Introduction

The Github repository located here contains a template for a reproducible research project. The fundamental idea of reproducible research is that the steps that take your research from raw data to manuscript, thesis, or report should be fully automated. This way, your work can be checked by your adviser, mentors, collaborators, others working in your area, journal reviewers, and your future self.

R and RStudio are an excellent vehicle for conducting reproducible research. You write manuscripts and reports in .rmarkdown documents that includes code chunks that perform analysis. The code chunks are evaluated by R and incorporated in the document by the tools in the knitr package to produce a markdown .md document. From there a program called pandoc converts your markdown document to whatever file format you like: PDF (formatted with latex .csl files), html, or Microsoft Word. This all happens without the user really knowing what is going on, which makes it easy to get started.

Table of Contents

Introduction to R
Getting Started
Data
Analysis
Manuscript
Markdown
Latex
If Your Collaborators Use Word
Download Repository Contents

On Your Own

Once you understand how all the peices fit together you can modify these files to conduct your own reproducable project. Just make sure your data-raw is accessed by your analysis scripts and that your results are stored in the anlaysis-output folder. Then make sure your manuscript pulls the data and analysis results automatically.

Background

I became interested in reproducible research because I was tired of being terrified of my own analysis. I was constantly petrified someone would question my work and ask me to open the black box and verify what I did was correct; in some cases even being asked reproduce a result was terrifying because I knew the convoluted path of data prep and cleaning that I took in arriving at my result.

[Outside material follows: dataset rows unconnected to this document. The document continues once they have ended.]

Computed values

r2SCAN predicts that ZnCd2S3 in Cmc21 has a mean clamped-ion dielectric constant of 5.423 and a static refractive index n(0) averaged over directions of 2.329.
LDA gives ScGaAl2N4 in Pmm2 a mean clamped-ion dielectric constant of 5.635 and a static refractive index n(0) averaged over directions of 2.374.
PBEsol predicts that Br2 Cl1 F4 I1 Li4 in #38 (remark: doubtful) has a mean clamped-ion dielectric constant of 3.096 and a static refractive index n(0) averaged over directions of 1.760.
r2SCAN gives CsYZnSe3 in Cmcm a mean clamped-ion dielectric constant of 4.916 and a static refractive index n(0) averaged over directions of 2.217.
PBEsol predicts that SnZrI4Cl2 in P-1 has a mean clamped-ion dielectric constant of 7.645 and a static refractive index n(0) averaged over directions of 2.765.
PBEsol gives Bi1 K1 La1 Rb1 Se4 in #10 a mean clamped-ion dielectric constant of 6.856 and a static refractive index n(0) averaged over directions of 2.619.
SG4 predicts that As1 Ba3 H3 P2 Zn3 in #146 has a mean clamped-ion dielectric constant of 10.68 and a static refractive index n(0) averaged over directions of 3.268.
PBEsol predicts that Rb2Zn2OSe2 in C2/m has a mean clamped-ion dielectric constant of 4.916 and a static refractive index n(0) averaged over directions of 2.217.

Calculated properties

tetragonal Ge (germanium) (P4_32_12, #96), (001) surface, 7.2 Å film, hydrogen-capped by DFT-PBE => surface formation energy with respect to the bulk and H2 molecules 0.479 J m-2
rhombohedral ordered Si0.5Ge0.25Sn0.25 (R3m, #160), (11-20) surface, 8.2 Å film, hydrogen-capped by DFT (LDA) (remark: doubtful: it includes the strain energy of another functional's geometry) => surface formation energy with respect to the bulk and H2 molecules 0.079 J m-2
orthorhombic SnGeSi4 (Imm2, #44), (010) surface, 4.0 Å film, hydrogen-capped by SevenNet-l3i5 (machine-learned potential) => surface formation energy with respect to the bulk and H2 molecules 0.245 J m-2
hexagonal ordered Ge0.75Si0.25 (P6_3mc, #186), (10-10) surface, 3.4 Å film, hydrogen-capped by DFT-PBEsol => surface formation energy with respect to the bulk and H2 molecules 0.252 J m-2
diamond cubic elemental silicon, (111) surface, 15.8 Å film, hydrogen-capped by DFT-r2SCAN (remark: doubtful: it includes the strain energy of another functional's geometry) => surface formation energy with respect to the bulk and H2 molecules 0.127 J m-2
orthorhombic SnSi2 (Imm2, #44), (010) surface, 18.6 Å film, hydrogen-capped by DFT-PBEsol (remark: doubtful: it includes the strain energy of another functional's geometry) => surface formation energy with respect to the bulk and H2 molecules 0.327 J m-2
orthorhombic ordered Sn0.5Ge0.5 (Pmma, #51), (001) surface, 6.2 Å film, hydrogen-capped by DFT-PBEsol => surface formation energy with respect to the bulk and H2 molecules 0.763 J m-2
trigonal ordered Si0.5Ge0.5 (P-3m1, #164), (11-20) surface, 4.0 Å film, hydrogen-capped by PET-OMAD-S (machine-learned potential) => surface formation energy with respect to the bulk and H2 molecules 0.218 J m-2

Computed values

With ωB97X-D3(BJ), we obtain for gaseous HNO3 (name: nitric acid) a Hirshfeld fragment charge q(OH) of 0.07 e, a q_Hirshfeld(N) of 0.28 e, a least positive Hirshfeld partial charge on a single oxygen atom bearing no hydrogen of -0.19 e and a max q_Hirshfeld(O not bonded to H) of -0.16 e.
Simulation summary

crystal & space group & system & theory & result \\
\hline
YMg$_{2}$O$_{2}$(PO$_{4}$) & #2 & - & r2SCAN+rVV10 & density 3.98 g cm⁻³; energy above the lowest-energy combination of other phases 67 meV per atom; cohesive energy (E$_{coh}$) 6.02 eV/atom \\
NbBi2Sb & P1 & - & r2SCAN+rVV10 & density 9.20 g cm⁻³; energy above the lowest-energy combination of other phases 89 meV per atom; cohesive energy (E$_{coh}$) 3.76 eV/atom; N(E$_{F}$) 0.38 per eV per atom \\
Y$_{2}$BiNiO$_{6}$ & #69 & - & r2SCAN+U+rVV10 & density 7.06 g cm⁻³; energy above the lowest-energy combination of other phases 167 meV per atom; N(E$_{F}$) 0.14 per eV per atom \\
La3B2 & P-31m & - & r2SCAN meta-GGA & density 5.59 g cm⁻³; cohesive energy (E$_{coh}$) 4.84 eV/atom; N(E$_{F}$) 0.74 per eV per atom \\
HfSn$_{2}$O$_{6}$ & #65 & - & r2SCAN+rVV10 & density 7.76 g cm⁻³; energy above the lowest-energy combination of other phases 21 meV per atom; cohesive energy (E$_{coh}$) 5.98 eV/atom \\
BaIn$_{2}$ZrSe$_{6}$ & #11 & - & r2SCAN meta-GGA & density 5.48 g cm⁻³; energy above the lowest-energy combination of other phases 106 meV per atom; cohesive energy (E$_{coh}$) 4.02 eV/atom \\
Sr$_{3}$YFe$_{4}$Sn$_{12}$ & #223 & - & r2SCAN meta-GGA & density 6.94 g cm⁻³; energy above the lowest-energy combination of other phases 197 meV per atom; cohesive energy (E$_{coh}$) 3.54 eV/atom; N(E$_{F}$) 0.50 per eV per atom \\
BaSrZrO$_{4}$ & #162 & - & r2SCAN meta-GGA & density 5.40 g cm⁻³; energy above the lowest-energy combination of other phases 292 meV per atom; cohesive energy (E$_{coh}$) 6.11 eV/atom \\
Zn$_{3}$SnSe$_{5}$ & #160 & - & r2SCAN+rVV10 & density 5.44 g cm⁻³; energy above the lowest-energy combination of other phases 42 meV per atom; cohesive energy (E$_{coh}$) 3.10 eV/atom \\
YZrIrO$_{6}$ & #2 & - & r2SCAN meta-GGA & density 6.82 g cm⁻³; energy above the lowest-energy combination of other phases 83 meV per atom; cohesive energy (E$_{coh}$) 6.36 eV/atom; N(E$_{F}$) 0.17 per eV per atom \\
Cu6ZnO4 & I222 & - & r2SCAN+U+rVV10 & density 6.31 g cm⁻³; energy above the lowest-energy combination of other phases 54 meV per atom \\
La12CoNi6 & Im-3 & - & r2SCAN meta-GGA & density 6.73 g cm⁻³; energy above the lowest-energy combination of other phases 51 meV per atom; cohesive energy (E$_{coh}$) 4.35 eV/atom; N(E$_{F}$) 0.75 per eV per atom \\
FeCo$_{3}$ & #71 & - & r2SCAN meta-GGA & density 8.64 g cm⁻³; energy above the lowest-energy combination of other phases 9 meV per atom; cohesive energy (E$_{coh}$) 4.81 eV/atom; N(E$_{F}$) 0.71 per eV per atom \\
Co$_{3}$Pd$_{9}$Te$_{8}$ & #155 & - & r2SCAN meta-GGA & density 8.58 g cm⁻³; energy above the lowest-energy combination of other phases 68 meV per atom; cohesive energy (E$_{coh}$) 3.72 eV/atom; N(E$_{F}$) 0.44 per eV per atom \\
RbKAgO(NO$_{3}$) & #29 & no spin & r2SCAN meta-GGA & density 3.63 g cm⁻³; cohesive energy (E$_{coh}$) 3.49 eV/atom \\
TiRuTeO$_{7}$ & #14 & - & r2SCAN+rVV10 & density 6.00 g cm⁻³; energy above the lowest-energy combination of other phases 76 meV per atom; cohesive energy (E$_{coh}$) 5.12 eV/atom \\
Task: estimate the r²SCAN result for Sr3YSb3 (space group #11) (ISPIN = 1).
Answer: V/N 38 A^3/atom

Task: estimate the r²SCAN result for Co2Zr2TaN5 (space group #12).
Answer: ΔHf -1.1 eV/atom

Q: What does r²SCAN give for GaNb3N6 (space group #62)?
A: The crystal density is 6.05 g/cc, the energy relative to the most stable decomposition products is 170 meV atom⁻¹ and the cohesive energy per atom is 5.91 eV/atom.

Q: What does r2SCAN+U give for Ni2PtO4 (space group P2221)?
A: The V/N is 11 A^3/atom.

First-principles data

Q: What does DFT-r2SCAN give for a random alloy of CaZn1.2Pt3.8 (P6/mmm)?
A: The mixing enthalpy is -182.6 meV atom⁻¹, the solid-solution interaction parameter W is -1.201 eV per shared site, the density ρ is 13.35 g/cm3 and the relative volume deviation from Vegard's law is -0.2 %.

Task: estimate the DFT-r2SCAN result for the random-alloy phase of Cu$_{3}$As$_{0.75}$Sb$_{0.25}$Se$_{4}$ (No. 121).
Answer: mixing enthalpy 1.2 meV atom⁻¹, solid-solution interaction parameter W 0.049 eV per shared site, density ρ 5.67 g/cm3 and relative volume deviation from Vegard's law 0.1 %

Q: What does DFT-r2SCAN give for a random alloy of Y3.833In2.167WO12 (R-3)?
A: The mixing enthalpy is 11.4 meV atom⁻¹, the solid-solution interaction parameter W is 0.156 eV per shared site, the density ρ is 6.42 g/cm3 and the relative volume deviation from Vegard's law is 0.7 %.

Task: estimate the DFT-r2SCAN result for a random alloy of Y6W0.75Te0.25O12 (R-3).
Answer: mixing enthalpy 0.0 meV atom⁻¹, solid-solution interaction parameter W 0.003 eV per shared site, density ρ 5.79 g/cm3 and relative volume deviation from Vegard's law 0.0 %

Task: estimate the DFT-r2SCAN result for the random-alloy phase of Cu$_{2}$Zn$_{0.625}$Mg$_{0.375}$SiS$_{4}$ (No. 31).
Answer: mixing enthalpy 1.3 meV atom⁻¹, solid-solution interaction parameter W 0.043 eV per shared site, density ρ 3.81 g/cm3 and relative volume deviation from Vegard's law 0.0 %

Task: estimate the DFT-r2SCAN result for a random alloy of Bi2O2.25S0.75 (P21/c) (remark: The cell didn't keep the structure that is given, since its atoms moved up to 1.2 Å from their sites, so its values are those of a distorted form).
Answer: mixing enthalpy 63.4 meV atom⁻¹, solid-solution interaction parameter W 0.563 eV per shared site, density ρ 7.89 g/cm3 and relative volume deviation from Vegard's law 5.8 %

Task: estimate the r2SCAN+rVV10 result for the random-alloy phase of HgCdTe (Hg fraction 0.114) (No. 216).
Answer: mixing enthalpy 1.5 meV atom⁻¹, solid-solution interaction parameter W 0.029 eV per shared site, density ρ 6.00 g/cm3 and relative volume deviation from Vegard's law -0.1 %

Q: What does r2SCAN+rVV10 give for the random-alloy phase of (V$_{0.75}$Mn$_{0.25}$)$_{2}$O$_{5}$ (No. 59)?
A: The mixing enthalpy is 7.7 meV atom⁻¹, the solid-solution interaction parameter W is 0.144 eV per shared site, the density ρ is 3.55 g/cm3 and the relative volume deviation from Vegard's law is -0.2 %.

Task: estimate the DFT-r2SCAN result for a random alloy of AgIn0.733Sc0.267O2 (R-3m).
Answer: mixing enthalpy 12.2 meV atom⁻¹, solid-solution interaction parameter W 0.250 eV per shared site, density ρ 6.75 g/cm3 and relative volume deviation from Vegard's law 0.2 %

Q: What does DFT-r2SCAN give for a random alloy of Al0.25Ga0.75N (P63mc)?
A: The mixing enthalpy is 3.0 meV atom⁻¹, the solid-solution interaction parameter W is 0.032 eV per shared site, the density ρ is 5.45 g/cm3 and the relative volume deviation from Vegard's law is 0.0 %.

Q: What does r2SCAN+rVV10 give for the random-alloy phase of Sn$_{0.938}$Mn$_{0.062}$S (No. 62)?
A: The mixing enthalpy is 27.7 meV atom⁻¹, the solid-solution interaction parameter W is 0.946 eV per shared site, the net spin magnetization is 0.00 μB per atom, the density ρ is 5.01 g/cm3 and the relative volume deviation from Vegard's law is 1.2 %.

Q: What does r2SCAN+rVV10 give for a random alloy of Hf0.733Ti0.267S3 (P21/m)?
A: The mixing enthalpy is 5.4 meV atom⁻¹, the solid-solution interaction parameter W is 0.110 eV per shared site, the density ρ is 4.98 g/cm3 and the relative volume deviation from Vegard's law is 0.4 %.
DFT results

[r²SCAN] rocksalt lutetium monosulfide: formation energy = -2.06 eV atom⁻¹; vs experimental value: formation enthalpy -416.6 kJ/mol (powder, 298 K, Knudsen effusion mass spectrometry with Gibbs-Duhem integration)
[r²SCAN, with independent particles] PtB in P-3m1: thin-film extinction coefficient (k) at λ = 193 nm = 1.84, refractive index n of the film at 193 nm = 2.02
[HSE06] TeO2 (tellurium dioxide) in No. 46: ε(0) = 16.1; vs experimental value: TeO2 (P41212): static permittivity 23.44 (single crystal)
[r²SCAN+U] Ni6 O8 Si1(100) in No. 225: surface energy σ = 1.10 J/m²
[Meep, on r²SCAN+U] Cu1 O4 Pd1 Pt2 in No. 10, gap: HSE06, wavelength: 365, period: 100, width: 30, height: 150: ER of the wire-grid polarizer (WGP) at 365 nm = 15.1 dB, transmission of the wire grid at 365 nm = 72 %
[r²SCAN] Tl2Sb2O(AsO4)2 in P21/c: bulk elastic modulus = 15 GPa
[r²SCAN, for one domain at 0 K] Al3 Mg3 N5 in No. 160: abs(d_33) = 3.6 pC/N
[r²SCAN] As1 O3 Y1 in No. 14: ρ_calc = 5.17 g/cm^3, decomposition energy (negative if stable) = 91 meV/atom, cohesion energy = 5.67 eV atom⁻¹
[r²SCANh] Mg1 Mo2 N6 W1 in No. 160: formation energy = -0.65 eV atom⁻¹
[HSE06] InGa3As4 in I-42m: calculated bandgap = 1.08 eV; vs experimental value: In0.25Ga0.75As (alloy, F-43m): band gap 1.18 eV (film, strained on GaAs, optical measurement)
[r²SCAN] Pr4W8Si8C3 in P4/mmm, (102) surface: surface energy σ = 1.85 J/m²
[HSE06] Be1 Cd1 S2 in No. 122: formation energy = -0.94 eV atom⁻¹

r2SCAN predicts that B at the Ir(111)/3C-SiC(111) coincidence interface with Si-terminated SiC (one solute atom per 0.77 nm², matched at 4:3 surface cells, rotated by 30°, SiC strained by 1.9% and 1.9%) (remark: not checked against measurements; an idealized interface, with no sites tried inside the SiC; the conductor would break within itself first; includes a transfer of charge that parted faces wouldn't have) has an E_seg,FS (interstitial site in bulk Ir, solute on the SiC fracture surface, negative if favourable) of -1.36 eV.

DFT results

RhSn2 (I4/mcm, #140), Ag_{Rh} defect, 1 in 8 / DFT-r2SCAN (remark: doubtful) / substitution energy 1.64 eV
Zr2PdNiCu2In2 (P-4m2, #115), Li_{Cu} defect (site 2 of 2), 1 in 8 / MACE-MPA-0 (machine-learned potential) / substitution energy -0.29 eV
GeBi2Te4 (R-3m, #166), Mg_{Bi} defect, 1 in 8 / rVV10 / substitution energy -0.61 eV
Zn3Ga2Se6 (R3), In substituting for Zn, 1 in 9 / r2SCAN+D3(BJ)-ATM / substitution energy 1.61 eV
GdRu3B2 (P6/mmm, #191), Al_{B} defect, 1 in 12 / DFT-r2SCAN / substitution energy 1.03 eV
YSc4In3N8 (P2/m, #10), Lu_{Sc} defect (site 2 of 2), 1 in 12 / DFT-r2SCAN / substitution energy 0.18 eV
CuO (P42/mmc), W substituting for Cu, 1 in 16 / DFT (LDA) (remark: doubtful: it includes the strain energy of another functional's geometry) / substitution energy -0.89 eV
MgTiTa2O8 (C2, #5), Bi_{Ti} defect, 1 in 4 / r2SCAN+D3(BJ) (remark: doubtful: it includes the strain energy of another functional's geometry) / substitution energy 8.21 eV
MgScNO (P4/mmm, #123), Cd_{Sc} defect, 1 in 8 / MS-B86bl / substitution energy 6.47 eV
Hf2Mn3Ga (P63/mmc, #194), Pb_{Ga} defect, 1 in 6 / r2SCAN+SOC (remark: doubtful: it includes the strain energy of another functional's geometry) / substitution energy 2.26 eV
ordered In0.25Ga0.25Al0.5P (I-4, #82), Cd_{Al} defect (site 2 of 2), 1 in 10 / DFT-HSE06 (remark: doubtful: it includes the strain energy of another functional's geometry) / substitution energy 2.42 eV
Hf3Co2Cu3 (P31m, #157), Rh_{Co} defect, 1 in 6 / DFT-HSE06 / substitution energy -1.49 eV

Crystal; Space group; Theory; Remark; Mixing enthalpy with respect to Fm-3m NiSi2 and Fm-3m PtSi2 [meV per atom]
NiPt3Si8; Pm-3m; DFT (PBEsol); doubtful; 20.16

I read the book Reproducable Research with R and RStudio by Christopher Gandrud (2013), and I read a lot of blog posts and tutorials by Karl Broman and Carl Boettiger and I struck out on my own path to execute a reproducible research project from start to finish. The repository for that project is here, while I was successful in learning the basics of how r, rmarkdown, knitr, and pandoc combine to make reproducible research possible, you can tell just by looking at the project’s Github repository that I failed miserably at making the project reproducible. This is because the repository is totally unorganized, and I am pretty sure I am the only one who could reproduce the results from this project.

But in that failure, I learned a lot about how a reproducible research project should be organized. I built this template for my future students and for my future self.

References

Gandrud, Christopher. 2013. Reproducible Research with R and R Studio. CRC Press.